Goldman Plans 40% Bigger Nordic Team in Asset Management Bid
Goldman Sachs is expanding its Nordic headcount by 40% as the Wall Street firm targets a bigger share of asset management and investment banking services in one of the world’s richest regions.
Peter Hermann, who runs Goldman’s European pension and insurance strategies unit, says the expansion means the bank will have 70 people spread across offices in Copenhagen and Stockholm by the end of the year. The hiring round reflects “a global strategy to move closer to our clients,” Hermann said in an interview at the bank’s offices in Copenhagen.
The Nordic savings industry is among the world’s largest per capita. The accumulation of wealth in the region already has other Wall Street banks expanding there. Citigroup Inc. recently took over Nordea Bank Abp’s sub-custody services operations in a bet it can build the scale needed to dominate that market.
Thomas Konig, Goldman’s head of asset management for the Nordic region, says pension and insurance companies are “the core” of Goldman’s focus around which it plans to “build our business” in the region.
“In the Nordics, especially, you’ll see pensions, insurance, wealth management, asset management blending in together,” Konig said. “For us, it’s a clear country strategy that everything that is relevant in Denmark we will cover from this office.”
Partnering on investments into alternative assets such as infrastructure and real estate will be a key focus. Konig says his group is broadening its approach to such deals, which have long been a core strategy for the bank.
Goldman is now looking to do deals “with large banks, large distribution platforms, but also with the smaller investors, mid-sized investors, to find opportunities that you don’t see unless you’re on the ground,” Konig said.
Asset managers are trying to persuade investment clients such as pension funds that they can deliver low-risk returns that match their long-term obligations. That’s against an environment of negative interest rates, with Denmark setting the world record for the longest stint below zero (since 2012).
====
Your objective
According to the article on Goldman's Nordic expansion, which operations did Citigroup Inc. recently take over? Please answer in a few words.
====
Computed values

[HSEsol] Pb7BiAl16Te32 (I422): density = 5.94 g cm⁻³, E_compound − E_competing phases = 28 meV atom⁻¹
DFT results

When the (111) surface of CrMnCo4GaSn (P4/mmm) is calculated with r²SCAN, the electron work function is 4.20 eV.

We ran r²SCAN on the (101) surface of Os2TiAl (P4/mmm) and found that its electron work function is 4.50 eV.

We ran r²SCAN on the (301) surface of monoclinic TaTi<sub>2</sub>Sc<sub>7</sub>N<sub>10</sub> (#10) and found that its electron work function is 2.27 eV.

When the (211) surface of orthorhombic OsThSb<sub>3</sub> (#57) is calculated with r²SCAN, the electron work function is 4.10 eV.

DFT results

Crystal	Symmetry	System	Method	Remark	Result	lab value
wurtzite-stannite MgCu2SiS4	-	-	PBE0	-	calculated band-gap energy 3.69 eV	band gap = 3.2 eV (powder, UV/Vis/NIR diffuse reflectance)
Co3Pd	C2/m	+1.5% biaxial strain in the (001) plane	WC	-	density of electronic states g(E) within roughly 0.2 eV on either side of the Fermi level 0.996 states/eV per atom; degree of spin polarisation around E_F -71.07 %; maximum atom-resolved spin moment 1.791 μB	-
BiBr3	P6322	-4.5% biaxial strain in the (0001) plane	HSE06@PBE	-	calculated E_g (direct) 2.848 eV	-
scheelite-type KRuO4	-	+3% biaxial strain in the (110) plane	SevenNet-0 (machine-learned potential)	-	mean atomic volume 18.8 Å³ per atom	unstrained KRuO4 (I41/a): volume = 17.03 Å³/atom (diffraction)
SiC	P-6m2	-	DFT (PBE)	-	mean atomic volume 9.2 Å³ per atom	SiC (R3m): volume = 10.34 Å³/atom (diffraction)
t-ZrO2	-	-	DFT (PBEsol)	-	softest optical mode frequency at q = 0 (negative if unstable) 115.1 cm⁻¹	-
AlP	P63mc	at 10 GPa	DFT (PBE)	-	softest optical mode frequency at q = 0 (negative if unstable) 83.70 cm⁻¹; average high-frequency dielectric constant 8.154	AlP (F-43m) at ambient pressure: electronic permittivity = 7.54
tetragonal Ruddlesden-Popper Sr3Hf2O7	I4/mmm	at 3 GPa	DFT (r2SCAN)	-	volume strain ε_V -1.911 %	-
GeZrO4	P21/c	-	LAK	doubtful: it includes the strain energy of another functional's geometry	total energy with respect to the P-4m2 structure -184.3 meV/atom	-
cubic GaAs	-	-1% uniaxial strain along [001]	DFT (PBE)	doubtful: the gap is so narrow that the bands may be crossed or inverted	calculated E_g (direct) 0.117 eV	unstrained GaAs (cubic, F-43m): band gap = 1.42 eV (direct)
Nb4CN3	P3m1	-0.75% biaxial strain in the (0001) plane	PET-MAD-S 1.6 (machine-learned potential)	-	mean atomic volume 13.4 Å³ per atom	-
Ag2ZnHgAs2S6	P1	-	DFT (r2SCAN)	doubtful	harmonic average of the effective mass of holes over crystal directions 1.268 m_e	-
AgMn2InTe4	I-42m	-	rSCAN	-	net spin moment 0.00 μB per atom	-
ordered Sn0.6Ge0.4	R-3m	-	optB88-vdW	-	heat of formation 0.22 eV per atom	-
WCu	P4/mmm	-	DFT (PBEsol)	-	density of electronic states g(E) within roughly 0.2 eV on either side of the Fermi level 0.774 states/eV per atom; mean Fermi velocity ⟨v_F⟩ 5.005 10⁵ m/s	-
Hg2Ga2Se3Te	P3m1	-	PBE+D3(BJ)	-	mean atomic volume 25.4 Å³ per atom	-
====
Exercise answer
Nordea Bank Abp's sub-custody services operations.